Zhicheng Lin


2024

pdf bib
Hierarchical Topic Modeling via Contrastive Learning and Hyperbolic Embedding
Zhicheng Lin | HeGang Chen | Yuyin Lu | Yanghui Rao | Hao Xu | Hanjiang Lai
Proceedings of the 2024 Joint International Conference on Computational Linguistics, Language Resources and Evaluation (LREC-COLING 2024)

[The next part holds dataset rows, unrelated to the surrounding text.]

Calculated properties

the Ca-Mg-Bi compound CaMg2Bi2 in #164 (temperature: 300, grain: 50) was studied in Boltzmann equation in r2SCAN, where its mean lattice thermal conductivity at 300 K by the Boltzmann equation in r2SCAN equals 4.73 W/(m K), its lattice thermal conductivity in its worst direction at 300 K by the Boltzmann equation in r2SCAN equals 4.67 W/(m K), its ratio of the best direction's lattice thermal conductivity to the worst's at 300 K by the Boltzmann equation in r2SCAN equals 1.04, its mean width of the phonons, as a share of their frequency, at 300 K by the Boltzmann equation in r2SCAN equals 1.44 %, its share of the lattice thermal conductivity that is tunnelling between modes at 300 K by the Boltzmann equation in r2SCAN equals 1.07 % and its mean lattice thermal conductivity in r2SCAN at 300 K in grains of 50 nm equals 2.2 W/(m K). Experiment gives it a thermal conductivity of 2.9 W/(m K) (polycrystal, 302 K, less the electrons' part).

Within r²SCAN, the Co-Cu compound CoCu3 in #187 is found to have a volume of 11.3 Å³ per atom.

Cs3Hf3Ge3TaO16 in R3m was studied in r2SCANh, where its formation energy equals -2.78 eV per atom.

CuHg2InS4 in I-42m (temperature: 300, mass of: S, mass: 79.0) was studied in Boltzmann equation in r2SCAN, with S's mass set to 79 (remark: without scattering by electrons), where its mean lattice thermal conductivity at 300 K by the Boltzmann equation in r2SCAN, with one element's mass changed equals 1.36 W/(m K), its lattice thermal conductivity in its best direction at 300 K by the Boltzmann equation in r2SCAN, with one element's mass changed equals 1.57 W/(m K), its lattice thermal conductivity in its worst direction at 300 K by the Boltzmann equation in r2SCAN, with one element's mass changed equals 0.94 W/(m K), its ratio of the best direction's lattice thermal conductivity to the worst's at 300 K by the Boltzmann equation in r2SCAN, with one element's mass changed equals 1.67, its mean lattice thermal conductivity with one isotope of each element at 300 K by the Boltzmann equation in r2SCAN, with one element's mass changed equals 1.36 W/(m K) and its lattice thermal conductivity along a at 300 K by the Boltzmann equation in r2SCAN, with one element's mass changed equals 1.57 W/(m K).

Sn5SiO3 in P21 was studied in r2SCAN, with independent particles, where its film's extinction coefficient k at 365 nm equals 2.44 and its film's refractive index n at 365 nm equals 2.86.

1T-niobium(IV) telluride in #164 was studied in PBEsol, harmonic, where its lowest optical phonon at Γ (negative if imaginary) by PBEsol equals 111 cm⁻¹, its highest phonon at Γ without the LO shift by PBEsol equals 260 cm⁻¹, its lowest phonon among the waves that double the cell (negative if imaginary) by PBEsol equals 29 cm⁻¹, its most imaginary phonon (negative, or 0 if there is none) by PBEsol equals -56 cm⁻¹ and its top of the phonon spectrum by PBEsol equals 260 cm⁻¹. Measurements on NbTe2 (monoclinic distorted 1T, C2/m) find a highest zone-centre phonon of 254.1 cm⁻¹ (Raman spectroscopy).

The (211) face of cesium mercury bromide CsHgBr3 in #221 was studied in r2SCAN+rVV10, where its ionization energy equals 6.17 eV.

Within r²SCAN, Mg4HgCd3Zn4As8 in I41 is found to have a magnetic moment of 0.00 μB per atom.

the barium scandium oxide Ba3Sc4O9 in #148 was studied in DD-RSH-CAM with spin-orbit coupling, where its calculated band gap equals 6.25 eV.

the palladium platinum selenide Pd3Pt5Se8 in #81 (temperature: 300, grain: 50, mass of: Pt, mass: 106.4) was studied in Boltzmann equation in r2SCAN, with Pt's mass set to 106.4, where its mean lattice thermal conductivity at 300 K by the Boltzmann equation in r2SCAN, with one element's mass changed equals 12.82 W/(m K), its lattice thermal conductivity in its best direction at 300 K by the Boltzmann equation in r2SCAN, with one element's mass changed equals 13.67 W/(m K), its lattice thermal conductivity in its worst direction at 300 K by the Boltzmann equation in r2SCAN, with one element's mass changed equals 11.13 W/(m K), its ratio of the best direction's lattice thermal conductivity to the worst's at 300 K by the Boltzmann equation in r2SCAN, with one element's mass changed equals 1.23, its mean lattice thermal conductivity with one isotope of each element at 300 K by the Boltzmann equation in r2SCAN, with one element's mass changed equals 13.07 W/(m K) and its mean width of the phonons, as a share of their frequency, at 300 K by the Boltzmann equation in r2SCAN, with one element's mass changed equals 0.47 %.

Sb4B2O9 in #18 was studied in HSE06, where its calculated band gap equals 4.26 eV.

The (001) surface of Ga3OBr5 in P-1 was studied in r2SCAN+rVV10, where its ionization energy equals 6.67 eV.

V4MnZnK4O14 in #81 was studied in r2SCAN+U, where its bulk modulus equals 41 GPa.

Within r²SCAN, the Fe-Rh-Al compound Fe2Rh3Al in #164 is found to have a formation energy of -0.55 eV per atom.

Within HSE06, the magnesium palladium oxide MgPdO3 in #148 is found to have a calculated band gap of 3.35 eV.

ZrB12 (zirconium dodecaboride) in #225 was studied in anisotropic Eliashberg theory in PBEsol, where its superconducting temperature by anisotropic Eliashberg theory equals 2.6 K. Measurements on ZrB12 (Fm-3m) find a superconducting temperature of 5.82 K.

Within LDA, La2PbN in P4/nmm is found to have a formation energy of -1.07 eV per atom.

α-mercury(I) molybdate in #15 was studied in r²SCAN, where its calculated Kane energy of the transition across the least direct gap equals 1.76 eV.

2H-carborundum was studied in TASK, where its calculated excess of the least direct gap over the band gap in TASK equals 2.03 eV.

Within r²SCAN, the La-Zn compound LaZn13 in #226 (spin-orbit: if heavy) is found to have a phonon-limited resistivity at 300 K along the best direction in r2SCAN, with any correction for spin-orbit coupling of 18.93 μΩ cm, a ratio of the highest to the lowest resistivity by direction in r2SCAN, with any correction for spin-orbit coupling of 1.00, a phonon-limited resistivity at 77 K by Ziman's formula of 3.35 μΩ cm, a rise of the phonon-limited resistivity with temperature at 300 K in r2SCAN, with any correction for spin-orbit coupling of 0.354 % per K, a Drude lifetime of the electrons at 300 K in r2SCAN, with any correction for spin-orbit coupling of 13.6 fs and a plasma energy in r2SCAN, with any correction for spin-orbit coupling of 4.35 eV.

AlSi2As in R3m was studied in r²SCAN, where its bulk modulus equals 83 GPa.

Within r²SCAN, TaZr3O3NS4 in #4 is found to have a bulk modulus of 151 GPa.

the scandium selenide Sc3Se4 in #166 (spin-orbit: if heavy) was studied in phonons alone in r2SCAN, at 300 K, where its phonon-limited resistivity at 300 K in r2SCAN, with any correction for spin-orbit coupling equals 120.71 μΩ cm and its mean free path of electrons at 300 K in r2SCAN, with any correction for spin-orbit coupling equals 3.1 nm.

Within Boltzmann equation in r2SCAN, with Zn's mass set to 28.1, orthorhombic zinc silicon nitride (temperature: 300, grain: 20, mass of: Zn, mass: 28.1) is found to have a mean lattice thermal conductivity in grains of 20 nm at 300 K by the Boltzmann equation in r2SCAN, with one element's mass changed of 8.73 W/(m K).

Calculated properties

[PBEsol] tetragonal S3SeSr4 in P4/mmm, at 0.5 GPa: V/N = 27.1 A^3/atom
Computed values

Within r²SCAN+rVV10, the reaction GeH4(g) → GeH3* + H* (dissociative adsorption) at two neighbouring rebonded atoms at a step's foot (bare Si and bare Si) on clean Si(001)-(2×1) surface with rebonded SB step edges (cell cross-section 4.73 nm² parallel to the surface) (remark: other bonds change too; the steps were kept buckled, though a level form with spins is lower in some methods) is found to have a zero-point correction to the activation barrier (from the adsorbed state) of -0.04 eV and a zero-point correction to the adsorption energy before reaction of 0.03 eV.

BaMg2Bi2 in P-3m1
functional: GGA-PBE
unit cell dimension a: 4.914 Å
lattice constant c: 8.310 Å
experiment: a = 4.86, c = 8.22 Å (diffraction)

orthorhombic zinc metasilicate (ZnSiO3) in Imm2, N replacing O (NO) (site 4 of 4), 1-in-18 replacement
functional: GGA-PBEsol
unit cell dimension a: 2.760 Å
unit cell dimension b: 10.86 Å
lattice constant c: 5.885 Å
mean dopant-site bond length (CN = 3): 1.799 Å
relative change in volume per atom: 0.578 %

LaRu2Al2B in P4/mmm
functional: r2SCAN meta-GGA
unit cell dimension a: 4.214 Å
lattice constant c: 5.675 Å
experiment: a = 4.21, c = 5.661 Å (295 K, diffraction)

rhombohedral In2Ga2PAs3 in R3m
functional: r2SCAN meta-GGA
unit cell dimension a: 4.128 Å
lattice constant c: 40.55 Å

trigonal Cr3TaCN3 in P3m1
functional: GGA-PBEsol
unit cell dimension a: 2.763 Å
lattice constant c: 10.56 Å

orthorhombic intermetallic IrNi2Au in Pmmm
functional: GGA-PBE
unit cell dimension a: 2.731 Å
unit cell dimension b: 3.579 Å
lattice constant c: 5.576 Å
crystal density: 15.43 g cm⁻³
mean nearest-neighbour (NN) spacing: 2.577 Å
minimum interatomic distance: 2.504 Å

MoVS4 in P-6m2
functional: PBE+D3(BJ)
unit cell dimension a: 3.143 Å
lattice constant c: 11.82 Å

Al3In in I4/mmm
functional: GGA-PBEsol
unit cell dimension a: 4.252 Å
lattice constant c: 8.232 Å

Rb2SiBrI5 in I4mm
functional: r2SCAN meta-GGA
unit cell dimension a: 8.054 Å
lattice constant c: 11.07 Å
crystal density: 4.226 g cm⁻³
mean nearest-neighbour (NN) spacing: 2.909 Å
minimum interatomic distance: 2.407 Å

trigonal scandium yttrium nitride (ScYN2) in P3m1, Cd replacing Sc (CdSc) (site 2 of 3), 1-in-9 replacement
functional: GGA-PBE
unit cell dimension a: 3.356 Å
lattice constant c: 16.32 Å
mean dopant-site bond length (CN = 6): 2.475 Å
relative change in volume per atom: 1.128 %

LaNiZn in P-62m
functional: GGA-PBEsol
unit cell dimension a: 7.107 Å
lattice constant c: 3.897 Å
crystal density: 7.684 g cm⁻³
mean nearest-neighbour (NN) spacing: 2.716 Å
minimum interatomic distance: 2.534 Å
experiment: a = 7.285, c = 3.938 Å (single crystal, single-crystal diffraction)

zinc-blende cadmium(II) telluride, I replacing Te (ITe), 1-in-16 replacement
functional: r2SCAN meta-GGA
unit cell dimension a: 6.595 Å
mean dopant-site bond length (CN = 4): 3.094 Å
relative change in volume per atom: 1.727 %

HfMoP2 in Imm2
functional: GGA-PBE
unit cell dimension a: 3.262 Å
unit cell dimension b: 3.425 Å
lattice constant c: 11.59 Å
crystal density: 8.630 g cm⁻³
mean nearest-neighbour (NN) spacing: 2.508 Å
minimum interatomic distance: 2.451 Å

TaNbCN in Pm, O substituting for C (next to 2 Nb and 4 Ta), 25% O
functional: GGA-PBEsol
unit cell dimension a: 5.123 Å
unit cell dimension b: 2.865 Å
lattice constant c: 5.924 Å
mean dopant-site bond length (CN = 6): 2.256 Å
relative change in volume per atom: -0.606 %

WMoS3Se, isolated sheet
functional: GGA-PBE
unit cell dimension a: 3.221 Å
unit cell dimension b: 5.570 Å
mean nearest-neighbour (NN) spacing: 2.433 Å
thickness between the outermost atoms: 3.289 Å
average nearest-neighbor distance around Mo (CN = 6): 2.441 Å

WC-type zirconium monotelluride, Ti replacing Zr (TiZr), 12.5% Ti doping
functional: GGA-PBE
unit cell dimension a: 3.785 Å
lattice constant c: 3.861 Å
mean dopant-site bond length (CN = 6): 2.870 Å
relative change in volume per atom: -1.294 %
| Crystal | Space group | Case | Functional | Remark | ħω_p of the lowest plasmon (most conductive polarisation or polarisation average) [eV] |
|---|---|---|---|---|---|
| GeNbTe6 | C2/m | - | r2SCAN+rVV10, for the best-conducting or the mean polarisation | above a zero of ε1 at 1.50 eV that is too damped to count | 17.67 |
| La3RhSn | Pnma | wavelength: 633, thickness: 10 | r2SCAN, for the best-conducting or the mean polarisation | above a zero of ε1 at 0.88 eV that is too damped to count | 11.30 |
| Ta5Mo4Fe | P4/mmm | - | r2SCAN, for the best-conducting or the mean polarisation | above a zero of ε1 at 2.19 eV that is too damped to count | 23.36 |
| Cu3SbTe4 | #12 | - | r2SCAN+rVV10, for the best-conducting or the mean polarisation | - | 16.65 |
| Ti3SnN | Pm-3m | - | r2SCAN, for the best-conducting or the mean polarisation | above a zero of ε1 at 0.75 eV that is too damped to count | 16.79 |
| ordered VW0.5Mo0.5 | #216 | - | r2SCAN, for the best-conducting or the mean polarisation | above a zero of ε1 at 1.97 eV that is too damped to count | 10.94 |
| FeRh4Si2 | #166 | - | r2SCAN, for the best-conducting or the mean polarisation | above a zero of ε1 at 0.58 eV that is too damped to count | 20.59 |
| NiSbO4 | #65 | - | r2SCAN, for the best-conducting or the mean polarisation | - | 1.69 |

First-principles data

Within HSE06 with spin–orbit coupling, the InAlSb (18.75% In)/InGaAs (81.25% In) heterojunction on InAs(110) is found to have an electron barrier from In0.1875Al0.8125Sb into In0.8125Ga0.1875As of -1.269 eV, a hole barrier from In0.1875Al0.8125Sb into In0.8125Ga0.1875As of 0.376 eV, a computed Eg(In0.1875Al0.8125Sb) of 1.106 eV and a computed Eg(In0.8125Ga0.1875As) of 0.213 eV. the In0.1875Ga0.8125As0.75P0.25/GaAs heterojunction on GaAs(001) was studied in HSE06 with spin–orbit coupling, where its electron barrier from In0.1875Ga0.8125As0.75P0.25 into GaAs equals 0.052 eV, its hole barrier from In0.1875Ga0.8125As0.75P0.25 into GaAs equals -0.062 eV, its computed Eg(In0.1875Ga0.8125As0.75P0.25) equals 1.314 eV and its computed Eg(GaAs) equals 1.304 eV.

Hierarchical topic modeling, which can mine implicit semantics in the corpus and automatically construct topic hierarchical relationships, has received considerable attention recently. However, the current hierarchical topic models are mainly based on Euclidean space, which cannot well retain the implicit hierarchical semantic information in the corpus, leading to irrational structure of the generated topics. On the other hand, the existing Generative Adversarial Network (GAN) based neural topic models perform satisfactorily, but they remain constrained by pattern collapse due to the discontinuity of latent space. To solve the above problems, with the hypothesis of hyperbolic space, we propose a novel GAN-based hierarchical topic model to mine high-quality topics by introducing contrastive learning to capture information from documents. Furthermore, the distinct tree-like property of hyperbolic space preserves the implicit hierarchical semantics of documents in topic embeddings, which are projected into the hyperbolic space. Finally, we use a multi-head self-attention mechanism to learn implicit hierarchical semantics of topics and mine topic structure information. Experiments on real-world corpora demonstrate the remarkable performance of our model on topic coherence and topic diversity, as well as the rationality of the topic hierarchy.